2 min read

The Day: A Film Crew Apology, A Tenant Meeting and an Author’s Presentation

The sunset over Manhattan as seen from Fort Greene always looks beautiful, but we especially like this one snapped on a late summer evening. (Photo by Francisco Daum)
The sunset over Manhattan as seen from Fort Greene always looks beautiful, but we especially like this one snapped on a late summer evening. (Photo by Francisco Daum)

Good morning, Fort Greene and Clinton Hill.

It was a fall-like weekend in the nabe, with cooler temperatures, a slight breeze and leaves beginning to fall from some trees. The autumn weather will continue today, with temperatures predicted to reach the high 60s and a 50 percent chance of rain, according to the National Weather Service. How did you spend the weekend, locals? Maybe you enjoyed the family-friendly activities and food yesterday at the farewell party for the Tomorrow Sculpture, which was removed after a year-long installation just outside Fort Greene Park.

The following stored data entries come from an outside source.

First-principles data

| Crystal | Symmetry | Case | Method | Remark | Result |
|---|---|---|---|---|---|
| ordered W0.5Mo0.5Se2 | Pmmn, no. 59 | nanosheet, 1L nanosheet | PBE+D3(BJ) | - | cleavage energy Ecl 0.6 J m-2 |
| CaMoO4 | I41/a | (001) surface, 11.1 Å film | r²SCAN | - | CBM depth below vacuum 4.0 eV |
| ZrWC2 | P-6m2 | - | WC | doubtful: it includes the strain energy of another functional's geometry | heat of formation -0.2 eV/atom |
| PtS2 | P-3m1, no. 164 | nanosheet, 2-layer slab | rSCAN | - | IP 5.8 eV |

Computed values

| compound | space group | system | theory | remark | result |
|---|---|---|---|---|---|
| Ca3V2O7 | I4/mmm | - | HSE06 | - | computed bandgap 0.00 eV |
| C₄Cl₃CoO₄Ge | R3, rhombohedral | - | PET-OMAD-S+D3(BJ) (machine-learned potential) | - | incompressibility 8 GPa |
| InTlF6 | R-3 | - | LDA | - | incompressibility 67 GPa |
| Pd₃GeSe₅ | R3, rhombohedral | - | SevenNet-0 (machine-learned potential) | - | cell volume per atom 20.3 A^3/atom |
| InAl4As4Sb | I-4m2 | at 2 GPa | PBEsol | - | median energy of optical excitations 3.970 eV |
| ordered SnSe₀.₅Te₀.₅ | P4/mmm, tetragonal | - | PET-OMat-S (machine-learned potential) | - | ΔH_f -0.34 eV atom⁻¹ |
| Mn4SSe2Te | Pmm2 | at 2 GPa | SevenNet-l3i5 (machine-learned potential) | - | cell volume per atom 25.5 A^3/atom |
| Sr₃Ru₂FeO₉ | Cmcm, orthorhombic | - | PBE+U | - | cell volume per atom 12.7 A^3/atom |
| silicon carbide | P4̄m2, tetragonal | - | HSEsol | - | density of states N(E) averaged over approximately E_F ± 0.2 eV 0.174 states/eV per atom |
| Nb₄ZnC₂As | P6̄m2, hexagonal | - | RPA@r²SCAN | - | ΔH_f -0.59 eV atom⁻¹ |
| PbHfS3 | Pm-3m | - | r2SCAN | - | computed lowest direct bandgap 1.268 eV |
| B4 magnesium selenide | - | uniaxial strain ε = -0.75% along [112̄0] | r2SCAN | - | average electron effective mass 0.22 m_e |
| Cs2Zn2SbP | P-6m2 | P-6m2 order with 50% unlike pairs | PET-OMAD-S (machine-learned potential) | - | ΔE relative to the P6̄m2 ordered structure (0% unlike pairs) -28.18 meV/atom |
| ZrTaHf₆ | Amm2, orthorhombic | - | HSEsol | - | cell volume per atom 21.6 A^3/atom |
| CsSnSbBr6 | P312 | - | PBEsol | - | ΔH_f -1.09 eV atom⁻¹ |
| CaNaAuGeS₄ | C2, monoclinic | ε_biax = -1.5% in the (010) plane | mBEEF | - | average electron effective mass 0.63 m_e |
| Mn₄NiC₂As | P6̄m2, hexagonal | - | HISS | doubtful | cell volume per atom 13.2 A^3/atom |
| Sr₂Cu₂O₅ | Pbam, orthorhombic | uniaxial strain ε = +2.4% along [100] | r²SCAN+SOC | - | density of states N(E) averaged over approximately E_F ± 0.4 eV 0.465 states/eV per atom |
| anti-CdI2-type Ti2O | P-3m1 | +2.25% shear strain between [0001] and [1-100] | revTPSS | - | computed bandgap 0.00 eV |
| RhPdIn₂ | Pm3̄m, cubic | - | HSE06 | - | computed bandgap 0.00 eV |
| AgCu₃Ga₃ | I4mm, tetragonal | constrained to the AgCu₃Al₃ lattice | BLYP | doubtful | density of states N(E) averaged over approximately E_F ± 0.2 eV 0.260 states/eV per atom |
| Pt3Ni5 | R-3m | at 2.5 GPa | r2SCAN | - | density of states N(E) averaged over approximately E_F ± 0.2 eV 0.895 states/eV per atom; spin polarisation of the electronic states near the Fermi level -63.26 %; maximum local spin moment 0.984 Bohr magnetons |
| TaNi₇ | Fm3̄m, cubic | - | r²SCAN-L | - | density of states N(E) averaged over approximately E_F ± 0.2 eV 1.062 states/eV per atom |
| Mg3Sc2Co2 | C2/m | -0.8% uniaxial strain along [001] | PBEsol | - | density of states N(E) averaged over approximately E_F ± 0.2 eV 0.712 states/eV per atom; elastic strain energy 0.131 meV/atom; stress along the uniaxial loading direction (positive for tension) -0.371 GPa |
| SrYZn2Ga2 | P-3m1 | - | LDA | - | density of states N(E) averaged over approximately E_F ± 0.2 eV 0.416 states/eV per atom |
| InB₃PBi₃ | Pmm2, orthorhombic | - | r2SCAN | - | density of states N(E) averaged over approximately E_F ± 0.2 eV 0.191 states/eV per atom |
| Pd3Ag | Cmmm | - | TM | - | density of states N(E) averaged over approximately E_F ± 0.2 eV 1.114 states/eV per atom; avg. Fermi velocity v_F 3.340 10⁵ m/s |
| C₁₆H₁₀ZnN₄O₂ | P1̄, triclinic | P = 2 GPa | HSE06+D3 | - | longest O bond length in the first coordination shell 1.285 angstrom; change in cell volume -9.658 % |
| TiZrW₂C₄ | P2/m, monoclinic | - | r2SCAN | - | cell volume per atom 10.9 A^3/atom |
| VPt₄Ge₃ | I4/mmm, tetragonal | constrained to the VRu₄Ge₃ lattice | PBEsol | doubtful | magnetocrystalline anisotropy energy E_MCA (positive favors an easy axis) 0.033 meV/atom |
| VZnCd₂In₃ | C2/m, monoclinic | - | SevenNet-l3i5 (machine-learned potential) | - | ΔH_f 0.13 eV atom⁻¹ |
| Ba₂Al₂O₅ | P4/mmm, tetragonal | P = 10 GPa | HSE06 | - | computed lowest direct bandgap 2.658 eV |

According to DFT-r2SCAN, triclinic magnesium pyrovanadate (ε_biax = -1% in the (010) plane) has a longest distance from O to its first shell of neighbours of 1.811 Å and a strain normal to the (010) plane of 0.751 %.
According to r2SCAN+D3(BJ), AgNCO (space group Cmcm, no. 63) (ε_biax = -2% in the (100) plane) has a longest distance from O to its first shell of neighbours of 1.230 Å.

DFT results

According to r²SCAN+SOC, MoRh5 in P-62m has an enthalpy of formation of -0.17 eV/atom. At the LDA level, Au3Al in P63/mmc (remark: doubtful: it includes the strain energy of another functional's geometry) shows an enthalpy of formation of -0.24 eV/atom. According to HSE06, Ta2WVP4 in P-6m2 (remark: doubtful: it includes the strain energy of another functional's geometry) has an enthalpy of formation of -0.88 eV/atom. According to r²SCAN+SOC, InB4NP4 in R3m has an enthalpy of formation of -0.37 eV/atom. According to PET-OMat-S (machine-learned potential), Ga3AlSb3As in Pm has an enthalpy of formation of -0.17 eV/atom. At the HSE06 level, BaCu2Si in R-3m shows an enthalpy of formation of -0.28 eV/atom. According to r²SCAN+D3(BJ)-ATM, MgHf4InC2 in P-6m2 has an enthalpy of formation of -0.71 eV/atom. At the HSE06 level, Zr3ZnGa3Ge2 in P-62m (remark: doubtful: it includes the strain energy of another functional's geometry) shows an enthalpy of formation of -0.49 eV/atom. According to PET-OMat-S (machine-learned potential), Ca2IrRhN2 in Pmmm has an enthalpy of formation of -0.67 eV/atom. At the r²SCAN+rVV10 level, Sc2NbPt6Ni3 in C2/m shows an enthalpy of formation of -0.85 eV/atom. At the PBEsol level, TaNb in P21/m shows an enthalpy of formation of 0.00 eV/atom. According to LDA, Ti2Nb3CN4 in P-6m2 (remark: doubtful: it includes the strain energy of another functional's geometry) has an enthalpy of formation of -1.54 eV/atom. According to r²SCAN+D3(BJ)-ATM, Mg4Zn2Te3S3 in P1 has an enthalpy of formation of -1.11 eV/atom. According to optB86b-vdW, ScAl2B6 in P6/mmm has an enthalpy of formation of -0.35 eV/atom. According to PET-MAD-S 1.6 (machine-learned potential), Ga3AlBSb5 in Imm2 has an enthalpy of formation of -0.04 eV/atom. At the HSE06+D3(BJ) level, Hf2ZrSe3Te3 in P31m (remark: doubtful: it includes the strain energy of another functional's geometry) shows an enthalpy of formation of -1.25 eV/atom. At the PBEsol level, SrCaAgAs in F-43m shows an enthalpy of formation of -0.71 eV/atom. According to PET-OMat-S (machine-learned potential), NbMoAs2 in Imm2 has an enthalpy of formation of -0.42 eV/atom. In experiments on Ni2In3 (P-3m1), the formation enthalpy is -103.6 kJ/mol (298.15 K, experimental value quoted from Schmid). At the PBEsol level, Ni2In3 in P-3m1 shows an enthalpy of formation of -0.20 eV/atom. According to LDA, In2Ga5P7 in R3m (remark: doubtful: it includes the strain energy of another functional's geometry) has an enthalpy of formation of -0.31 eV/atom. At the vdW-DF-cx level, HfTaNbSi6 in P2 (remark: doubtful: it includes the strain energy of another functional's geometry) shows an enthalpy of formation of -0.57 eV/atom. At the PET-OMat-S (machine-learned potential) level, Sc4HfZrN4 in C2/m shows an enthalpy of formation of -1.56 eV/atom. At the HSE06 level, Ca6SiGeO2 in Imm2 shows an enthalpy of formation of -1.55 eV/atom. According to LDA, Hf4Ge4SeS3 in I4mm has an enthalpy of formation of -1.20 eV/atom.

  • The film crew for the TV series “Taxi: Brooklyn South” has posted a note apologizing to Fort Greene residents for any inconvenience its set has created, DNAinfo reported. “We recognize your community is a working and active neighborhood and we will be out of your way as soon as possible,” the city’s Location Department wrote, according to the article. The apology, posted on street signs around Fort Greene Park, was a response to an anonymous letter one angry resident taped to a filming notification last week. ”This our neighborhood,” the letter read. “We live here. We are real people. With real lives. Please finish your shoot and don’t come back. You’re not welcome here.” A spokeswoman for the shoot told DNAinfo that the crew posted the note to let locals know “that we have good intentions, that we are decent and that we care.”
  • The tenants of 400 Clinton Avenue between Lafayette and Greene Avenues will hold a meeting tonight to discuss the effects of an April fire in the building. In addition, the residents will discuss ongoing construction that they believe is unauthorized and has been done without Occupational Safety and Health Administration standard equipment, and other general building access issues, including an out-of-service elevator. Attorneys will be in attendance at the meeting, held at building at 8 p.m.
  • Helen Wan, a corporate and media lawyer who currently practices as the Associate General Counsel at Time Inc., will present her new novel, “The Partner Track,” at the Greenlight Bookstore tonight at 7:30 p.m. The novel chronicles the life of an ambitious young Chinese-American woman on her way to becoming the first minority female partner at a top U.S. law firm, until an incident at the firm’s summer outing thrusts her into a workplace war based on race, gender and sexual politics. Anne Ishii, a board member of the Asian American Writers’ Workshop and a translator and editor, will interview Wan.